In fact, the governance of the Public Data Corporation, and the rules by which it operates were the one thing that everyone at the workshop I attended agreed upon. In fact more than that, it was agreed that the delivery of its duties should be separate both from the principles by which it operates (which should be for the benefit of society) and the independent body that needs to ensure it sticks to those principles.
But here’s the kicker, the Transition Board for the PDC (which will oversee its membership, structure and governance) is, I understand, meeting on October 25, two days before the consultation ends.
When I asked this meeting, and whether the consultation was a done deal, I was told, “The governance of the PDC is not being consulted on.”
This is both rather shocking, and shameful, and for me means there’s only one viable option if the UK is serious about open data: to send the whole PDC concept back to the drawing board, and this time to come up with a solution that is focused not on civil servants’ narrow personal interests, but on building a ‘more open, more fair and more prosperous‘ society (to quote the Chancellor).
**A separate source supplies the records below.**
First-principles data

- tetragonal intermetallic CuAl2 in No. 140, Cl hopping between interstitial positions, ∥ [001] (fastest axis), P_Cl2 = 1 bar, hypothetical dilute solid solution with no compound formed: r2SCAN + harmonic transition-state theory (remark: not checked against measurements) log10 permeability in atoms/(m·s) at 100 °C -14.5, log10 permeability in atoms/(m·s) at 400 °C -0.2, log10 permeability in atoms/(m·s) at 800 °C 6.5
- gas-phase reaction Al(CH3)3 + Si(OH)(OSiH3)3 → Al(OSi(OSiH3)3)(CH3)2 + CH4, second reactant: a molecular model of a lone silanol; surface modeled: silica: ωB97X-D3(BJ) r_H–C (new bond in product 2) 1.10 Å, Mayer bond order between the newly bonded H and C atoms in the second product 1.00
- In-terminated InAs(001) capped with HfO2, In atom (bonded to 2 O at 2.02 to 2.17 Å and 2 As at 2.65 to 2.69 Å; 0.5 Å into the InAs from the interface) in a stack: HSE06 ΔSCF (remark: atoms' shifts narrowly missed their lab check; one small model of the interface) In 3d BE shift (reference: mean peak position inside the InAs) 0.11 eV
- the reaction NH3* + Cl* → NH2* + HCl* on Rh(111) precovered with 6.0 Cl per nm², 1.01 nm² cell: optB88-vdW//rev-vdW-DF2 (remark: the same calculation in rev-vdW-DF2 missed its lab check on clean surfaces' barriers) activation energy relative to the separately adsorbed reactants 2.04 eV, E_a of the reverse step, with the products adsorbed apart as the reference 0.63 eV
- gaseous CH3C≡CH, name: propyne: binary-encounter-Bethe (BEB) theory on Hartree-Fock orbitals with an ωB97M-V threshold (remark: not checked against measurements) electron energy at which the ionization cross section peaks 72 eV
- α-Al2O3, interstitial Fe atom (Fe_i), defect charge +2, conc. 1E20 cm-3, w/o free-carrier scattering, directional avg.: PBEsol (partly with r2SCAN force constants) + T-matrix and Boltzmann transport (remark: the same calculation in r2SCAN missed its lab check on dopants that give free carriers; the defect's scattering is probably a little low) κ_ph at 300 K for a 20 nm phonon-boundary scattering length 10.3 W/m·K, κ_ph at 300 K for a 100 nm phonon-boundary scattering length 16.3 W/m·K, κ_ph at 300 K for a 1000 nm phonon-boundary scattering length 24.0 W/m·K
- single gas-phase pair of neutral Be and Hf atoms, lowest-energy state found, with respect to the isolated atoms: scalar-relativistic ωB97M-V (remark: not checked against measurements; lacks spin-orbit coupling, which matters here) pair potential V(r) at r = 0.7 Å 156.5 eV, pair potential V(r) at r = 0.8 Å 96.10 eV, pair potential V(r) at r = 0.9 Å 59.39 eV, pair potential V(r) at r = 1 Å 36.94 eV, pair potential V(r) at r = 1.1 Å 23.31 eV, pair potential V(r) at r = 1.2 Å 15.10 eV
- orthorhombic ordered Hf0.5Zr0.5O2 in No. 65, Zn replacing Zr (Zn_Zr): DD-RSH-CAM highest stable charge state 3 e, lowest stable defect charge state -2 e
- Cd-doped wurtzite ZnO with Cd on 25% of cation sites, (0001) thin film under -2% biaxial strain, one quasirandom Zn36Cd12O48 supercell, monodomain state: DFT-r2SCAN (remark: not checked against measurements) e33 piezoelectric coefficient 1.13 C m⁻², e31 piezoelectric coefficient -0.79 C m⁻², e15 piezoelectric coefficient -0.61 C m⁻², piezoelectric stress constant e31,f of a clamped thin film -1.38 C m⁻²
- tetragonal tungsten silicide WSi2 in No. 139, unsupported (101) film with a thickness of 1.78 nm, made, atomic layers: 18, termination: Si on W (both surfaces), as-cut outer layer spacing: 0.99 Å: DFT-r2SCAN (remark: not checked against measurements) energy per atom relative to the bulk crystal at 0 K 0.213 eV/atom, surface excess energy based on nominal area at 0 K 2.26 J/m²
- gas-phase reaction GaH3 + NH3 → GaH2(NH2) + H2: PBE0-D3(BJ) (remark: not checked against measurements; the barrier from the reactants' complex may be much higher) single-step enthalpy barrier at 298 K from separated reactants 51.6 kJ/mol, S(TS) − ΣS(separated reactants) at 298 K and 1 bar, one step -133 J/(mol K)
- adlayer of IrCp on Ir(211), 1.82 nm² surface supercell: RPBE//rev-vdW-DF2 (remark: not checked against measurements; a forced packing, past saturation) mean formation energy per adsorbate at 4.9 per nm², against Ir(s), CH4(g) and H2(g) 7.15 eV
- 4H-polytype SiC, (0001) surface with bilayer steps, remaining dangling bonds terminated by H, reaction SiF4(g) → SiF3* + F* (dissociative adsorption; SiF3 goes to the C atom and F to the Si atom) at an atom of a step's edge and a top atom bonded to it (bare C and bare Si), surface cell area 2.62 nm²: ωB97M-V//r2SCAN+rVV10 (remark: r2SCAN+rVV10 missed its lab check on barriers) E_a (relative to the adsorbed state) 0.05 eV, TS energy vs. separated reactants -0.36 eV, reverse activation energy 2.39 eV, overall barrier height, largest energy difference between any state and a later, higher one 0.05 eV
- TiI4/c-TaN(100), clean surface, distorted, coverage 0.65 × 10¹⁴ cm⁻², molecular state: rev-vdW-DF2 (remark: distant slab atoms move, so it may depend on the cell's size; the thin slab distorts; the surface is metastable, as it has a lower form) shortest adsorbate–surface Ti–N distance 1.98 Å
- ferroelectric LiTaO3, Ru replacing Ta (Ru_Ta): DFT-HSE06 nearest-neighbour Ru–O distance, charge state 0 1.88 Å, Ru dopant offset from the lattice site at q = 0 0.04 Å, nearest-neighbour Ru–O distance, charge state -1 1.89 Å, Ru dopant offset from the lattice site at q = -1 0.08 Å, nearest-neighbour Ru–O distance, charge state -2 2.00 Å, Ru dopant offset from the lattice site at q = -2 0.10 Å
- F-substituted H:Si(100)-(2×1) (6.8 F/nm² replacing H, originally one H per dimer atom), recoil ejection of SiF from the surface, center-of-mass impulse on SiF along the outward normal, with its Si atom 1.51 Å below the highest atom and 3 Si-Si bonds to the substrate, cell area 1.18 nm², T = 0 K: r2SCAN molecular dynamics (remark: this method missed its lab check on differences between elements' cohesive energies; the threshold for a recoil of one of its atoms alone could be quite different) threshold recoil energy 8.16 eV, ratio of the threshold recoil energy T_th to the fixed-atom removal energy E_rem 1.30
- cubic magnesium oxide MgO in No. 225, interstitial B atom (B_i), [defect] = 1×10²⁰ cm⁻³, q = +3, ignoring scattering from mobile carriers: r2SCAN + T-matrix and Boltzmann transport (remark: this method missed its lab check on dopants that give free carriers; the defect's scattering is probably a little low) lattice thermal conductivity reduction at 300 K 34 %, added lattice thermal resistivity Δ(1/κ_L) at 300 K 9.5 m K/kW
- Rh2Zn11 in I-43m: rev-vdW-DF2 maximum phonon frequency without LO-TO splitting 237 cm^-1, zero-point energy 0.025 eV/atom, lattice vibrational entropy at T = 298 K per mol of formula units 502.2 J/(mol K)
- clean W(110) surface, TaCl5 adsorbed on a full inhibitor layer of aniline (bound by aniline → C6H6N* + ½ H2; 2.0 per nm²), 1.48 nm² surface unit cell: transition-state theory on rev-vdW-DF2//r2SCAN+rVV10 (remark: not checked against measurements; the inhibitors move aside, over an unknown barrier; with estimated vibrations) Arrhenius activation energy of molecular desorption at 400 °C 2.23 eV, log10 of the first-order rate constant for molecular desorption in s⁻¹ at 250 °C -3.7, log10 of the first-order rate constant for molecular desorption in s⁻¹ at 400 °C 1.1, log10 of the first-order rate constant for molecular desorption in s⁻¹ at 550 °C 4.2
- orthorhombic iridium silicide IrSi (001) surface in No. 62, outer planes as cut: Si/Ir/Ir/Si at depths of 0.0/0.9/1.4/2.3 Å, axes: 5.6 × 3.3 × 6.3 Å: optB88-vdW//rev-vdW-DF2 (remark: not checked against measurements) surface formation energy 2.21 J/m²
- TiAl(110) (γ phase, Al termination) with W on one top-plane Al site, reference cell for Miller indices: 4 atoms: rev-vdW-DF2 h_W above the clean-surface top atomic plane -0.08 Å, W displacement from the ideal lattice site 0.08 Å, shortest W–Ti distance 2.60 Å, shortest W–Al distance 2.67 Å, Bader net atomic charge Q(W) -1.43 e, maximum host-atom displacement Δr_max 0.17 Å
- gaseous Co(acac)(CO)2, acac: acetylacetonato: ωB97M-V//PBE0-D3(BJ) (remark: a ground state's spin is unsure) ground-state spin multiplicity (2S+1) 3
- a regular Si-Si bond with added F near the interface of SiO2 on Si(001), 0.2 Å into the amorphous SiO2 from interface 2: DFT-HSE06 (remark: one site in one model; not checked against measurements) E_bind (E_F at Si VBM, relative to interstitial F at 7.0 Å depth in Si, positive = bound) 0.91 eV, binding energy relative to interstitial F at a depth of 7.0 Å in the Si (positive if bound) with the Fermi level at Si midgap 0.91 eV
- Sb atom adsorbed on free-standing graphene containing a divacancy with 4 N-for-C substitutions around its edge, adatom at its binding site: r2SCAN+rVV10 QTAIM charge of Sb 1.77 e, Hirshfeld-partitioned spin magnetization on Sb 0.00 Bohr magnetons, net spin moment 0 Bohr magnetons, r_min(Sb–N) 2.14 Å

Today, I submitted my response to the UK Cabinet Office’s Open Data Consultation,”Making Open Data Real”, and this is it.
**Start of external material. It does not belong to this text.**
Within DFT (PBE), P_As^{0} in monoclinic In4P2AsSb (Pm) (32-atom cell, from the pure elements) (remark: doubtful: it includes the strain energy of another functional's geometry) is found to have a formation energy E_f of -0.1 eV.
A slab cut parallel to the (111) plane of PtNi3 (about 8 Å thick, with Fe for the outermost Pt) was studied in DFT (PBE), where its work function Φ equals 5.0 eV.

I have been dealing at the sharp end of open data for a couple of years now, co-founding OpenCorporates and founding OpenlyLocal, both of which have massively increased the availability of company and UK local data respectively, and, I hope, in some tiny way have helped give the UK its worldwide reputation of leading the way in open data.
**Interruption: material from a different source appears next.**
Calculated properties

DD-PBE0 gives molecular H2 at an interstitial site in a-Ga-Zn-O (Ga:Zn atomic ratio 1:1) (mean for sites next to voids, Fermi energy at the conduction band edge, with respect to gaseous H2) (remark: a learned potential made the glass; not checked against measurements) a formation energy of intact H2 in charge state 0 of 0.21 eV.
r2SCAN-D4//ωB97X-D3(BJ) predicts that the reactant complex of the gas-phase insertion Ru(CH3)Cp(CO)2 + SiH2 → Ru(SiH2CH3)Cp(CO)2 (singlet) (remark: not checked against measurements) has a 298 K enthalpy referenced to the isolated reactants of -73.0 kJ mol⁻¹.
r2SCAN+rVV10 predicts that the band of the torsion of NH2 bonded to Mo (one mode per cell) at the reacting site after the step O-MoCl4* + NH3 → O-MoCl3(NH2)* + HCl (earlier: MoCl5 binds at O-H and loses Cl as HCl) on α-cristobalite SiO2(101) with 4.9 single silanols per nm² (1.6 nm² cell) (remark: not checked against measurements; the product may have lower forms) has an infrared band strength per cell for out-of-plane polarisation of 0.0 km/mol.
ωB97M-V//ωB97X-D3(BJ) predicts that gaseous Ta(NtBu)(NH2) (name: amido(tert-butylimido)tantalum) has a 2S+1 (ground state) of 1.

Through sitting on the Local Public Data Panel and countless other government programmes and meetings, I’ve also encountered local and central government bureaucracy in the raw. I’ve seen in detail how too often the bureaucracy subverts complex rules drawn up with the best of intentions to stifle innovation, exclude the most important ‘stakeholders’ of all (the people), and reward those behind big, multimillion-pound projects with promotion and further contracts.
All this experience has, I think, led me to a fairly comprehensive understanding of the issues, the blockages, the hype and the potential of open data. And it is with this understanding that I am responding to the consultation.
The truth is, like it or not, we now live in a ‘Big Data’ world, where our lives are not just governed by data but are data, from bank accounts to loyalty cards, smart phones to smart meters, televisions to travel cards. Even those who have never been on the internet are producing bucketfuls of data as they shop, watch, or catch the bus using free travel cards for the elderly and disabled.
Yet their access to data, both the data they produce and that is produced on their behalf by government and the public sector, is fundamentally restricted. Not only do they have no access to many of the datasets that affects their lives, those who are innovating to help them make sense of it are fatally hobbled by open access to the core public datasets which underly our modern world – for example, geographic data, company data, health data, and democratic & electoral data.
Public sector data is still being treated as an asset to be sold, rather than an underlying infrastructure of a modern democratic society, and with this approach people and the innovators who seek to empower them are marginalised and disenfranchised.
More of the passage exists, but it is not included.